OTTAWA - It's still early as cash registers cool from Boxing Day sales, but analysts estimate Canadian holiday spending was up five per cent over last year -- a little less than last December's year-over-year gain.
Statistics Canada reported earlier this month that, excluding the automotive sector, shoppers spent nearly $28.7 billion in retail stores in December 2006 -- 6.2 per cent growth over the previous year.
While it's too soon for official data on 2007's holiday retail sales and merchants declined to provide numbers, some analysts suggest this season's tempered gains could have resulted from more Canadians shopping south of the border with a higher-value currency.
Canadians flooded the border this fall after the loonie reached parity with the American dollar in September en route to a record high of 110 cents US in early November.
But the loonie has subsided in recent weeks and, on Friday afternoon, it was trading near 102 cents US.
Retail analyst John Winter says a slight increase in cross-border shopping "obviously had an effect (on spending in Canada), leading up to Christmas.''
In response to what some shoppers saw as better deals in the U.S., many retailers -- including Wal-Mart Canada, Sears Canada, Shoppers Drug Mart and Rexall -- cut prices on selected goods in the weeks leading up to Christmas.
"You're not just seeing the sales during Boxing week, you're seeing many of the sales roll out earlier pre-Christmas,'' said Derek Nighbor of the Retail Council of Canada.
Two surveys this month had suggested Canada's strong dollar and robust economy would lead to higher holiday spending.
Scotiabank pegged holiday spending at an average of $907 this year, up from last year's $822, while Visa Canada expected Canadians to spend $23 billion overall.
That's in contrast to sluggish sales in the United States, where the International Council of Shopping Centers said this week its index of retail chain store sales rose 2.8 per cent to round out a sluggish December performance. The merchants' sales gain is less than the trade group originally expected.
Anecdotally, retailers and analysts say baby boomers largely wrote the Christmas list this year, their stockings overflowing with home "nesting'' items such as flat-screen televisions, computers, home entertainment systems and other gadgets.
"You always watch where the baby boomer is going in the market, and the baby boomer is looking at what we call nesting, I guess, they're feathering their own nest,'' said Richard Talbot of Toronto-area market research firm Talbot Consultants International.
Best Buy, which also owns Canada's Future Shop chain, said some stores reported one-day sales on Boxing Day in excess of $1 million, with online traffic between Dec. 24 and 26 jumping 45 per cent from the same period last year.

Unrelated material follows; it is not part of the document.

["Ga", 0.6657, 0.167, 0.0545], ["Ga", 0.8343, 0.5004, 0.0533], ["Ga", 0.9998, 0.8334, 0.0546], ["Ga", 0.0, 0.3339, 0.0549], ["N", 0.0, 0.5, 0.0681], ["N", 0.1667, 0.8333, 0.0681], ["N", 0.0, 0.0, 0.0681], ["N", 0.1667, 0.3333, 0.0681], ["N", 0.3333, 0.6667, 0.0681], ["N", 0.3333, 0.1667, 0.0681], ["N", 0.5, 0.5, 0.0681], ["N", 0.6667, 0.8333, 0.0681], ["N", 0.5, 0.0, 0.0681], ["N", 0.6667, 0.3333, 0.0681], ["N", 0.8333, 0.6667, 0.0681], ["N", 0.8333, 0.1667, 0.0681], ["Ga", 0.0, 0.5, 0.1092], ["Ga", 0.1667, 0.8333, 0.1092], ["Ga", 0.0, 0.0, 0.1092], ["Ga", 0.1667, 0.3333, 0.1092], ["Ga", 0.3333, 0.6667, 0.1092], ["Ga", 0.3333, 0.1667, 0.1092], ["Ga", 0.5, 0.5, 0.1092], ["Ga", 0.6667, 0.8333, 0.1092], ["Ga", 0.5, 0.0, 0.1092], ["Ga", 0.6667, 0.3333, 0.1092], ["Ga", 0.8333, 0.6667, 0.1092], ["Ga", 0.8333, 0.1667, 0.1092], ["N", 0.1667, 0.6667, 0.1227], ["N", 0.3333, 1.0, 0.1227], ["N", 0.1667, 0.1667, 0.1227], ["N", 0.3333, 0.5, 0.1227], ["N", 0.5, 0.8333, 0.1227], ["N", 0.5, 0.3333, 0.1227], ["N", 0.6667, 0.6667, 0.1227], ["N", 0.8333, 1.0, 0.1227], ["N", 0.6667, 0.1667, 0.1227], ["N", 0.8333, 0.5, 0.1227], ["N", 0.0, 0.8333, 0.1227], ["N", 1.0, 0.3333, 0.1227], ["Ga", 0.1667, 0.6667, 0.1638], ["Ga", 0.3333, 1.0, 0.1638], ["Ga", 0.1667, 0.1667, 0.1638], ["Ga", 0.3333, 0.5, 0.1638], ["Ga", 0.5, 0.8333, 0.1638], ["Ga", 0.5, 0.3333, 0.1638], ["Ga", 0.6667, 0.6667, 0.1638], ["Ga", 0.8333, 1.0, 0.1638], ["Ga", 0.6667, 0.1667, 0.1638], ["Ga", 0.8333, 0.5, 0.1638], ["Ga", 0.0, 0.8333, 0.1638], ["Ga", 1.0, 0.3333, 0.1638], ["N", 0.0, 0.5, 0.1773], ["N", 0.1667, 0.8333, 0.1773], ["N", 0.0, 0.0, 0.1773], ["N", 0.1667, 0.3333, 0.1773], ["N", 0.3333, 0.6667, 0.1773], ["N", 0.3333, 0.1667, 0.1773], ["N", 0.5, 0.5, 0.1773], ["N", 0.6667, 0.8333, 0.1773], ["N", 0.5, 0.0, 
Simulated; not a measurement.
{"formula": "RbSm2CuS4", "space_group": "Cmcm", "property": "infrared spectrum", "method": {"name": "r²SCAN, from the harmonic vibrations at Γ and the Born charges", "program": "our DFT code", "known_error": "In our tests of r²SCAN on 200 measured infrared and Raman lines of 41 crystals, half of the frequencies were within 1.6% and nine in ten within 7%, soft ones worst, but no intensity was compared with a measurement; none of those tests used our PAW files with 4f in the core."}, "notes": ["By symmetry, the optical modes are 7Ag + 5B1g + 2B2g + 7B3g, seen in Raman spectra alone; 8B1u + 8B2u + 5B3u, seen in infrared spectra alone; and 3Au, seen in neither.", "Only a few kinds of bond are examined in naming a mode's motion, so it may also stretch others.", "The lines are at their harmonic, transverse frequencies. Stability away from Γ wasn't calculated. Intensities are areas, averaged over directions and for a mole of the formula as it's written. A relative one has the largest as 100, and is null where symmetry forbids the line. Brackets give the direction of the field that is absorbed. Only the main shares of the kinetic energy are given.", "The remaining notes are on the crystal's structure and ground state.", "Sm is calculated as trivalent, with its 4f electrons held in the core, so their moment and levels are left out. Its PAW file is pslibrary's, regenerated with an added f projector that was set by agreement with VASP.", "Sm's empty 4f level may really lie below the conduction band, and narrow the gap.", "r²SCAN puts Cu's and Ag's filled d levels too high, so such a compound's gap is typically 0.6 to 1.1 eV too narrow, and can close."], "values": {"infrared_active_lines": 21, "strongest_line_cm-1": 178, "its_intensity_km_per_mol": 1025, "total_intensity_km_per_mol": 3145, "highest_polar_longitudinal_frequency_cm-1": 326, "lines": [{"frequency_cm-1": 40, "symmetry": "B1u (∥ c)", "relative_intensity": 0, "raman_active": false, "kinetic_energy": "Sm 62%, S 22%"}, {"frequency_cm-1": 47, "symmetry": "Au", "relative_intensity": null, "raman_active": false, "kinetic_energy": "Sm 83%, S 17%"}, {"frequency_cm-1": 57, "symmetry": "B1g", "relative_intensity": null, "raman_active": true, "kinetic_energy": "Rb 35%, Cu 30%, Sm 22%"}, {"frequency_cm-1": 70, "symmetry": "Ag", "relative_intensity": null, "raman_active": true, "kinetic_energy": "Rb 54%, Cu 26%"}, {"frequency_cm-1": 70, "symmetry": "B3g", "relative_intensity": null, "raman_active": true, "kinetic_energy": "Rb 88%"}, {"frequency_cm-1": 73, "symmetry": "B3u (∥ a)", "relative_intensity": 1, "raman_active": false, "kinetic_energy": "Cu 46%, Sm 28%, Rb 17%"}, {"frequency_cm-1": 76, "symmetry": "B2g", "relative_intensity": null, "raman_active": true, "kinetic_energy": "Sm 95%"}, {"frequency_cm-1": 78, "symmetry": "B1g", "relative_intensity": null, "raman_active": true, "kinetic_energy": "Sm 62%, Cu 32%"}, {"frequency_cm-1": 79, "symmetry": "B1u (∥ c)", "relative_intensity": 2, "raman_active": false, "kinetic_energy": "Rb 68%, Sm 23%"}, {"frequency_cm-1": 87, "symmetry": "B2u (∥ b)", "relative_intensity": 0, "raman_active": false, "kinetic_energy": "Sm 37%, Cu 32%, Rb 18%"}, {"frequency_cm-1": 87, "symmetry": "B3u (∥ a)", "relative_intensity": 0, "raman_active": false, "kinetic_energy": "Rb 66%, Cu 31%"}, {"frequency_cm-1": 88, "symmetry": "B1g", "relative_intensity": null, "raman_active": true, "kinetic_energy": "Rb 62%, Cu 26%"}, {"frequency_cm-1": 89, "symmetry": "B3g", "relative_intensity": null, "raman_active": true, "kinetic_energy": "Sm 82%"}, {"frequency_cm-1": 97, "symmetry": "B2u (∥ b)", "relative_intensity": 0, "raman_active": false, "kinetic_energy": "Sm 41%, S 33%, Rb 26%"}, {"frequency_cm-1": 105, "symmetry": "Ag", "relative_intensity": null, "raman_active": true, "kinetic_energy": "Cu 50%, Sm 30%, Rb 18%"}, {"frequency_cm-1": 113, "symmetry": "B2u (∥ b)", "relative_intensity": 3, "raman_active": false, "kinetic_energy": "Rb 40%, Cu 35%, S 17%"}, {"frequency_cm-1": 115, "symmetry": "B3g", "relative_intensity": null, "raman_active": true, "kinetic_energy": "Cu 91%"}, {"frequency_cm-1": 121, "symmetry": "B1u (∥ c)", "relative_intensity": 3, "raman_active": false, "kinetic_energy": "Cu 73%, Sm 15%"}, {"frequency_cm-1": 123, "symmetry": "Ag", "relative_intensity": null, "raman_active": true, "kinetic_energy": "Sm 73%"}, {"frequency_cm-1": 124, "symmetry": "B1u (∥ c)", "relative_intensity": 9, "raman_active": false, "kinetic_energy": "S 78%, Sm 18%"}, {"frequency_cm-1": 132, "symmetry": "B3g", "relative_intensity": null, "raman_active": true, "kinetic_energy": "Sm 83%"}, {"frequency_cm-1": 133, "symmetry": "B2u (∥ b)", "relative_intensity": 5, "raman_active": false, "kinetic_energy": "S 63%, Sm 30%"}, {"frequency_cm-1": 137, "symmetry": "Ag", "relative_intensity": null, "raman_active": true, "kinetic_energy": "Sm 72%, Rb 17%"}, {"frequency_cm-1": 178, "symmetry": "B3u (∥ a)", "relative_intensity": 100, "raman_active": false, "kinetic_energy": "S 82%, Sm 16%"}, {"frequency_cm-1": 179, "symmetry": "Au", "relative_intensity": null, "raman_active": false, "kinetic_energy": "S 86%"}, {"frequency_cm-1": 211, "symmetry": "B1u (∥ c)", "relative_intensity": 25, "raman_active": false, "kinetic_energy": "S 79%, Sm 21%"}, {"frequency_cm-1": 212, "symmetry": "B2u (∥ b)", "relative_intensity": 69, "raman_active": false, "kinetic_energy": "S 77%"}, {"frequency_cm-1": 214, "symmetry": "B1g", "relative_intensity": null, "raman_active": true, "kinetic_energy": "S 87%", "motion": "stretches Cu–S"}, {"frequency_cm-1": 217, "symmetry": "B3u (∥ a)", "relative_intensity": 9, "raman_active": false, "kinetic_energy": "S 93%"}, {"frequency_cm-1": 222, "symmetry": "Au", "relative_intensity": null, "raman_active": false, "kinetic_energy": "S 97%"}, {"frequency_cm-1": 224, "symmetry": "B2g", "relative_intensity": null, "raman_active": true, "kinetic_energy": "S 95%"}, {"frequency_cm-1": 231, "symmetry": "Ag", "relative_intensity": null, "raman_active": true, "kinetic_energy": "S 80%", "motion": "stretches Cu–S"}, {"frequency_cm-1": 235, "symmetry": "B1u (∥ c)", "relative_intensity": 58, "raman_active": false, "kinetic_energy": "S 84%", "motion": "stretches Cu–S"}, {"frequency_cm-1": 237, "symmetry": "B3u (∥ a)", "relative_intensity": 0, "raman_active": false, "kinetic_energy": "S 93%", "motion": "stretches Cu–S"}, {"frequency_cm-1": 239, "symmetry": "B3g", "relative_intensity": null, "raman_active": true, "kinetic_energy": "S 85%"}, {"frequency_cm-1": 241, "symmetry": "B1g", "relative_intensity": null, "raman_active": true, "kinetic_energy": "S 93%", "motion": "stretches Cu–S"}, {"frequency_cm-1": 247, "symmetry": "B2u (∥ b)", "relative_intensity": 6, "raman_active": false, "kinetic_energy": "S 86%"}, {"frequency_cm-1": 253, "symmetry": "B1u (∥ c)", "relative_intensity": 12, "raman_active": false, "kinetic_energy": "S 99%"}, {"frequency_cm-1": 253, "symmetry": "Ag", "relative_intensity": null, "raman_active": true, "kinetic_energy": "S 89%"}, {"frequency_cm-1": 267, "symmetry": "B2u (∥ b)", "relative_intensity": 0, "raman_active": false, "kinetic_energy": "S 95%"}, {"frequency_cm-1": 289, "symmetry": "B3g", "relative_intensity": null, "raman_active": true, "kinetic_energy": "S 94%", "motion": "stretches Cu–S"}, {"frequency_cm-1": 303, "symmetry": "Ag", "relative_intensity": null, "raman_active": true, "kinetic_energy": "S 99%", "motion": "stretches Cu–S"}, {"frequency_cm-1": 313, "symmetry": "B3g", "relative_intensity": null, "raman_active": true, "kinetic_energy": "S 93%"}, {"frequency_cm-1": 321, "symmetry": "B2u (∥ b)", "relative_intensity": 1, "raman_active": false, "kinetic_energy": "S 94%", "motion": "stretches Cu–S"}, {"frequency_cm-1": 324, "symmetry": "B1u (∥ c)", "relative_intensity": 0, "raman_active": false, "kinetic_energy": "S 98%"}]}, "structure": {"cell": {"a": 4.04, "b": 13.947, "c": 13.92}, "sites": [["Rb", "4c", 0, 0.1059, 0.25], ["Sm", "8f", 0, 0.3654, 0.0615], ["Cu", "4c", 0, 0.8346, 0.25], ["S", "4a", 0, 0, 0], ["S", "4c", 0, 0.4236, 0.25], ["S", "8f", 0, 0.2605, 0.6118]], "relaxed_in": "r²SCAN", "starting_structure": "a measured one from the Crystallography Open Database"}, "ground_state": {"method": "r²SCAN", "program": "our DFT code", "energy_above_hull_meV_per_atom": 0, "magnetic_order_without_4f_moments": "none"}, "notes_on_the_results": {"notes": ["The Born charges, as means over directions and each element's atoms, are 1.25 for Rb, 4.09 for Sm, 0.35 for Cu and −2.45 for S. A line's dipole needn't follow from the mean Born charges, since their principal values run from −3.60 to −1.30 for S."]}, "run_times": {"this_property": ["Our DFT code, r²SCAN DFPT Γ-point phonons, permittivity and Born charges with their ground state (16 atoms, 80 k-points, 320-point k-mesh for the field's response in a reduced basis): 14 min on 16 vCPUs (AMD EPYC)."]}}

Best Buy spokesman Scott Morris wouldn't provide sales figures, and would only say the company was "very pleased'' with the numbers.
Online sales will likely show gains as baby boomers spurn the hustle and bustle of malls to do their shopping on the Internet, Talbot said.

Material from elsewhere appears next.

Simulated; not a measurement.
{"series": "On bare α-MoO₃(010), a reagent hands one F to one Mo atom, while the rest of it bonds to an O atom", "what_changes": "the reagent", "about": "These values are gathered from the members' own records, and the series may have further members that aren't given here. A pair of members is compared in the methods that have both. The methods disagree on it if two put it in opposite orders, each by more than any stated margin, and it's otherwise too close to tell if one is within that margin. Signs are counted likewise. A percentage is null where the mean size is within the margin. Agreement between methods doesn't show that they're right.", "quantities": [{"quantity": "the barrier from the lowest earlier minimum on the surface to the saddle, in eV", "methods_and_checks": ["A model of a step in thermal atomic layer etching. Materials and reagents are varied systematically, so this pair needn't be a known or workable etch. A star marks what is bound to the surface. Each gas is the one written molecule, though some would condense or form dimers, as those of Al and Ga do strongly. Plane-wave PAW DFT on slabs in the DFT code, with no zero-point terms. A learned potential proposed the structures, r²SCAN+rVV10 converged them, and any other method is a single point on those. This sort of step hasn't been checked against measurements on surfaces. RPBE has no dispersion term, so can put a state that dispersion binds, as it does a large adsorbed molecule, far too high. The methods' agreement is therefore also counted without it. A search with twice the effort and another seed led DFT to a highest saddle or a product over 0.1 eV lower in 8 of 28 repeated cases (by up to 1.19 eV), and to another sort of outcome in 3. On bare oxides alone, it found a lower one in 4 of 7."], "members": [{"member": "BF₃", "note": "O* + BF₃ → O–BF₂* + F*. B goes to a terminal O that isn't bonded to that Mo atom. The path rises with no saddle."}, {"member": "CF₄", "note": "O* + CF₄ → O–CF₃* + F*. C goes to a terminal O of the same Mo atom. HSE06-D3(BJ) is less sure here.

Canada's booming housing market, particularly in oil-rich Alberta and sleeping giant Saskatchewan, may have partly drove holiday sales of around-the-home items, Winter said.
"When you move into a new house, you usually are increasing your space, so you need to fill it up with some type of furnishings or furniture,'' he said.
Meanwhile, apparel retailers, including The Gap, Lululemon and West 49, were tight-lipped when asked how they fared over the holiday shopping period.
Asked why apparel retailers were mum while electronics retailers touted their holiday sales, Gap Inc. spokesman Greg Rossiter denied it had anything to do with the performance of the company's clothing stores, which include Old Navy and Banana Republic.
Talbot speculated baby boomers aren't as likely to buy new clothes, which could lead to lower retail sales of apparel.
Meanwhile, independent retailers are also expected to show holiday sales growth over last year, said Ross Moyal of the Ontario branch of the Retail Merchants' Association of Canada.
"We still think they'll do well. They should be able to do better than last year,'' he said.